Would you please return the lines of the entries below starting at the line that has "mBEEF predicts that" and ending at the line that has "DFT-PBEsol gives C49", both included, exactly as they are?

____ GIVEN DATA

PET-OMat-S (machine-learned potential) predicts that MnCdTe$_2$ [P$\bar{4}$m2] has an average volume per atom of 34 Å3/atom.

PET-OMAD-S (machine-learned potential) gives InAl$_3$As$_2$Sb$_2$ [R3m] (P = 6 GPa) an average volume per atom of 25 Å3/atom.

DFT-PBEsol predicts that InAl2P3 [Cc] has an average volume per atom of 22 Å3/atom.

PET-OMat-S+D3(BJ) (machine-learned potential) gives HfSnPtSe$_6$ [R3] (under biaxial strain of -2.4% in the (0001) plane) an average volume per atom of 23 Å3/atom.

GFN1-xTB (tight binding) predicts that Al$_3$BP$_3$As [Pmm2] (under biaxial strain of +0.75% in the (001) plane) has an average volume per atom of 19 Å3/atom.

PET-MAD-S 1.6 (machine-learned potential) predicts that Mg$_2$Zn$_3$S$_2$Te$_3$ [R3m] has an average volume per atom of 26 Å3/atom.

r2SCAN+D3(BJ) gives PtS$_2$ [C2/m] an average volume per atom of 19 Å3/atom. In experiments on PtS2 (P-3m1), the volume is 18.26 Å³/atom (diffraction).

HISS predicts that MoSi2-type AlAu2 [I4/mmm] has an average volume per atom of 16 Å3/atom.

HSEsol gives MgZnZr$_2$Rh$_2$ [Imma] an average volume per atom of 17 Å3/atom.

DFT-HSE06 gives hexagonal MoP (under biaxial strain of +2% in the (11$\bar{2}$0) plane) an average volume per atom of 14 Å3/atom. In the lab, unstrained MoP (P-6m2) shows a volume of 14.35 Å³/atom (diffraction).

DFT (LDA) predicts that Sn2Si3Ge3 [Pm] (+2% uniaxial strain along [001]) has an average volume per atom of 24 Å3/atom.

DFT-r2SCAN gives LuTaN$_2$ [P6$_3$/mmc] an average volume per atom of 12 Å3/atom.

SevenNet-0 (machine-learned potential) gives Ru2CO [I41/amd] an average volume per atom of 11 Å3/atom.

OFR2 gives rock-salt InSe [Fm$\bar{3}$m] an average volume per atom of 25 Å3/atom.

Tersoff (force field) gives GeSi$_3$ [Cc] (+1.5% [100] uniaxial strain) an average volume per atom of 19 Å3/atom.

mBEEF predicts that CsCl-type NiAl (+1% [110] uniaxial strain) has an average volume per atom of 12 Å3/atom. As measured, unstrained NiAl (Pm-3m) has a volume of 11.96 Å³/atom (diffraction).

PET-OMat-S (machine-learned potential) predicts that LuAlTa$_2$O$_8$ [Imm2] has an average volume per atom of 12 Å3/atom.

DFT-PBEsol gives C49 ZrSi$_2$ (+1.5% [100] uniaxial strain) an average volume per atom of 16 Å3/atom. As measured, unstrained ZrSi2 (Cmcm) has a volume of 16.79 Å³/atom (diffraction).

r2SCAN+D3(BJ) predicts that KGaSiS4 [I-4] has an average volume per atom of 24 Å3/atom.

LC-ωPBE gives Ba2LaNbO6 [C2/m] an average volume per atom of 16 Å3/atom. Measurements on Ba2LaNbO6 (C2/m) find a volume of 15.61 Å³/atom (300 K, diffraction).

DFT-r2SCAN predicts that Zr$_2$Nb [Cmcm] has an average volume per atom of 21 Å3/atom.

DFT-PBEsol predicts that LaAlSi [I4$_1$md] has an average volume per atom of 22 Å3/atom.

DFT-r2SCAN predicts that SrCaN$_2$H [P$\bar{1}$] has an average volume per atom of 16 Å3/atom.

r2SCAN+SOC gives orthorhombic RuB$_2$ (under biaxial strain of +0.5% in the (100) plane) an average volume per atom of 9 Å3/atom. When unstrained RuB2 (Pmmn) is measured, the volume is 8.97 Å³/atom (diffraction).

DFT-HSE06 predicts that CaNi$_2$AgZn$_2$ [P$\bar{3}$m1] has an average volume per atom of 17 Å3/atom.

OFR2 predicts that SiGe [P$\bar{6}$m2] (under biaxial strain of +0.5% in the (0001) plane) has an average volume per atom of 21 Å3/atom.

BLYP+D3(BJ) predicts that Rb$_2$NaInF$_6$ [I4/m] (under biaxial strain of +1.2% in the (110) plane) has an average volume per atom of 17 Å3/atom.

r2SCAN+D3(BJ)-ATM gives KLiZrF$_6$ [P312] an average volume per atom of 16 Å3/atom.

DFT-PBEsol gives CsRbLi2I4 [Imm2] an average volume per atom of 40 Å3/atom.

BEEF-vdW gives Sr$_2$PtAl [R3m] (+2% [11$\bar{2}$0] uniaxial strain) an average volume per atom of 35 Å3/atom.

r2SCAN+rVV10 gives MoNi$_2$ [P6/mmm] an average volume per atom of 12 Å3/atom.

r2SCAN+SOC predicts that CoBiS [Pmn2$_1$] has an average volume per atom of 18 Å3/atom.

________

■ ANSWER
mBEEF predicts that CsCl-type NiAl (+1% [110] uniaxial strain) has an average volume per atom of 12 Å3/atom. As measured, unstrained NiAl (Pm-3m) has a volume of 11.96 Å³/atom (diffraction).

PET-OMat-S (machine-learned potential) predicts that LuAlTa$_2$O$_8$ [Imm2] has an average volume per atom of 12 Å3/atom.

DFT-PBEsol gives C49 ZrSi$_2$ (+1.5% [100] uniaxial strain) an average volume per atom of 16 Å3/atom. As measured, unstrained ZrSi2 (Cmcm) has a volume of 16.79 Å³/atom (diffraction).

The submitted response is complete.